Hackerman B17 @ 3400 N. Charles Street, Baltimore, MD 21218
Cross-Lingual Transfer of Natural Language Processing Systems
Accurate natural language processing systems rely heavily on annotated datasets. In the absence of such datasets, transfer methods can help to develop a model by transferring annotations from one or more rich-resource languages to the target language of interest. These methods are generally divided into two approaches: 1) annotation projection from translation data, aka parallel data, using supervised models in rich-resource languages,and 2) direct model transfer from annotated datasets in rich-resource languages.
In this talk, we present different methods for transfer of syntactic and semantic dependency parsers. We propose an annotation projection method that performs well in the scenarios for which a large amount of in-domain parallel data is available. We also propose a method which is a combination of annotation projection and direct transfer that can leverage a minimal amount of information from a small out-of-domain parallel dataset to develop highly accurate transfer models.
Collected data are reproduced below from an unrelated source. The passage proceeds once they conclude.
DFT results

## Ge4Si3C (space group P3m1)
optB88-vdW results
average volume per atom: 20 Å³/atom

## rhombohedral Bi2RuFeO6 (space group R3), -3% biaxial strain in the (11-20) plane
SevenNet-0 (machine-learned potential) results
average volume per atom: 13 Å³/atom

## hcp palladium (space group P63/mmc), -2% biaxial strain in the (10-10) plane
GFN1-xTB (tight binding) results
average volume per atom: 16 Å³/atom
observed: unstrained Pd (Fm-3m): volume 14.71 Å³/atom (diffraction)

## L12 Ni3Ge (space group Pm-3m)
SCAN results
average volume per atom: 11 Å³/atom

Computed values

Fe₂GdGe₂(100) surface in I4/mmm, 4.0 Å film; MACE-MPA-0 (machine-learned potential); surface energy: 1.37 J/m²
Y3TlZnAs2P2 in Cmm2; GGA-PBE; energy of formation: -0.80 eV per atom
GaScN₂ in Pmc2₁; GGA-PBE (remark: doubtful: it includes the strain energy of another functional's geometry); energy of formation: -0.96 eV per atom
CoFe in P-6m2, (11-20) surface, 7.4 Å film; GGA-PBE (remark: doubtful); work function: 4.52 eV
PtMnTe₂(10-10) surface in P-3m1, 11.1 Å film; GGA-PBE; mean distance to the nearest neighbour: 2.729 Å; distance between the film's outermost nuclei: 10.86 Å; shortest distance between two atoms: 2.704 Å
KNO3 in R3m, Ba substituting for K, 1 in 7; GGA-PBEsol (remark: doubtful: it includes the strain energy of another functional's geometry); substitution energy: -1.21 eV
breithauptite (NiSb), (11-20)-oriented surface, 3.9 Å film; GGA-PBEsol; density of states within about 0.4 eV of the Fermi level: 0.511 states/eV per atom
rock-salt HfC in Fm-3m, neutral H interstitial, 32-atom cell; GGA-PBE; density of states within about 0.4 eV of the Fermi level: 0.143 states/eV per atom
ZrTiN2 in P4/mmm, neutral Ti vacancy, 32-atom cell, from the pure elements; SevenNet-l3i5 (machine-learned potential); defect formation energy: 2.82 eV
Si₅Ge₃ in P-43m, neutral Si monovacancy (next to 4 Si), 32-atom cell; GGA-PBEsol; mean outward shift of the defect site's first shell of neighbours: -0.250 Å; largest shift of a host atom: 0.250 Å
GeCrTe3, neutral Te vacancy in a sheet, 30-atom cell; r²SCAN (remark: doubtful); ionization potential: 5.34 eV
Al₆AsPN₄ in Cm; MACE-MPA-0 (machine-learned potential); shear modulus (Hill average): 59.05 GPa; Young's modulus (Hill average): 155.7 GPa; highest zone-centre vibration of the computed cell: 625.6 cm⁻¹; energy of mixing from Al3PN2 and Al3AsN2 in the Cmc21 structure: 5.414 meV/atom; Poisson's ratio (Hill average): 0.318; longitudinal speed of sound in a polycrystal: 8.187 km/s
Sb4SSe2Te3 in Cm, sheet, 3 layers; PBE+D3(BJ); cleavage energy: 0.49 J/m²
TaFeBa₂O₆ in P4/mmm, H at the O position (next to 2 Fe), 16.7% H; HSE (remark: doubtful); net spin moment of the cell: 3.875 μB; largest spin moment on one atom: 3.546 μB
AlH3 in Pnnm, (010) surface, 7.3 Å film; PBEsol+D3(BJ) (remark: doubtful: the cells may differ in a second way, such as a distortion that only some of them made, so their differences needn't come from the stated change); calculated smallest direct gap: 2.309 eV [experiment: bulk AlH3 (R-3c): optical gap = 3.72 eV (powder, UV-vis diffuse reflectance absorption edge)]
Fe₄Ba₂S₃Se₃ in Amm2, Br at the Se position (4-fold site), 1 in 6; GGA-PBEsol (remark: doubtful); substitution energy: 1.84 eV
AlGaP₂(11-20) surface in R3m, 5.8 Å film; RPBE; electron affinity: 4.80 eV
SnHfS₂Te₂ in Pm, 2D form, 2 layers; PBE+D3(BJ); mean distance to the nearest neighbour: 2.657 Å; height between the outermost atoms: 9.711 Å; mean spacing of the layers: 6.406 Å
WTa₂CN₂(010) surface in Amm2, 8.8 Å film; PET-MAD-S 1.6 (machine-learned potential); surface energy: 3.42 J/m²
Ti₃HfC₂N₂ in Pmm2, neutral C monovacancy (next to 6 Ti), 32-atom cell, from the pure elements; LDA (remark: doubtful: it includes the strain energy of another functional's geometry); defect formation energy: 1.38 eV
cubic diamond (C), (111)-oriented surface, 10.3 Å film, hydrogen-capped; GGA-PBEsol; calculated smallest direct gap: 2.787 eV [experiment: bulk C (diamond, Fd-3m): smallest direct gap = 7.4 eV (298 K)]
rammelsbergite (NiAs₂) in Pnnm, (001)-oriented surface, 5.4 Å film; PET-OMat-S (machine-learned potential); surface energy: 0.97 J/m²
4H-SiC(10-10) surface, 5.4 Å film, hydrogen-capped; r²SCAN; distance between the film's outermost nuclei other than H: 4.406 Å; shortest distance between two atoms other than H: 1.871 Å
Al₂ScInO₆ in R3; r²SCAN (remark: doubtful: it includes the strain energy of another functional's geometry); energy of formation: -3.07 eV per atom
NaLiAl2O4 in C2/m, neutral Na-on-Li antisite, 32-atom cell, from the pure elements; r²SCAN+rVV10 (remark: doubtful: it includes the strain energy of another functional's geometry); defect formation energy: 0.56 eV
Mo₆C₅ in C2/m; SevenNet-l3i5 (machine-learned potential) (remark: without LO-TO splitting); top optical phonon: 613 cm⁻¹
SnSi₃(010) surface in Fmm2, 4.8 Å film, hydrogen-capped; GGA-PBE (remark: doubtful: it includes the strain energy of another functional's geometry); surface energy relative to the bulk and H2 molecules: 0.277 J/m²
Ti2Pd3 in Cmcm, (001) surface, 6.8 Å film; GGA-PBEsol (remark: doubtful: the cells may differ in a second way, such as a distortion that only some of them made, so their differences needn't come from the stated change); work function: 4.36 eV
W₂S₃Se in Cm; PBE+D3(BJ); mean spacing of the layers: 6.161 Å
CuSr₂O₃(100) surface in Immm, 5.3 Å film; GGA-PBEsol; work function: 2.25 eV
cubic TiSrO₃ in Pm-3m, Bi at the Ti position, 25% Bi; GGA-PBE; lattice constant a: 4.049 Å; mean distance from the doped site to its 6 nearest neighbours: 2.147 Å; change in volume per atom: 8.725 %
Co₈MoNb₃ in P-4m2; GGA-PBE; net moment: 0.32 μB per atom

Furthermore, we present an unsupervised syntactic reordering model to improve the accuracy of dependency parser transfer for non-European languages. Finally, we propose a semantic transfer method based on multi-task learning by leveraging supervised syntactic information in the target language of interest.
Mohammad Sadegh Rasooli is a research scientist at the language and translation technologies (LATTE) team at Facebook AI. He completed a Ph.D. of computer science from Columbia University with Michael Collins as his advisor in 2018.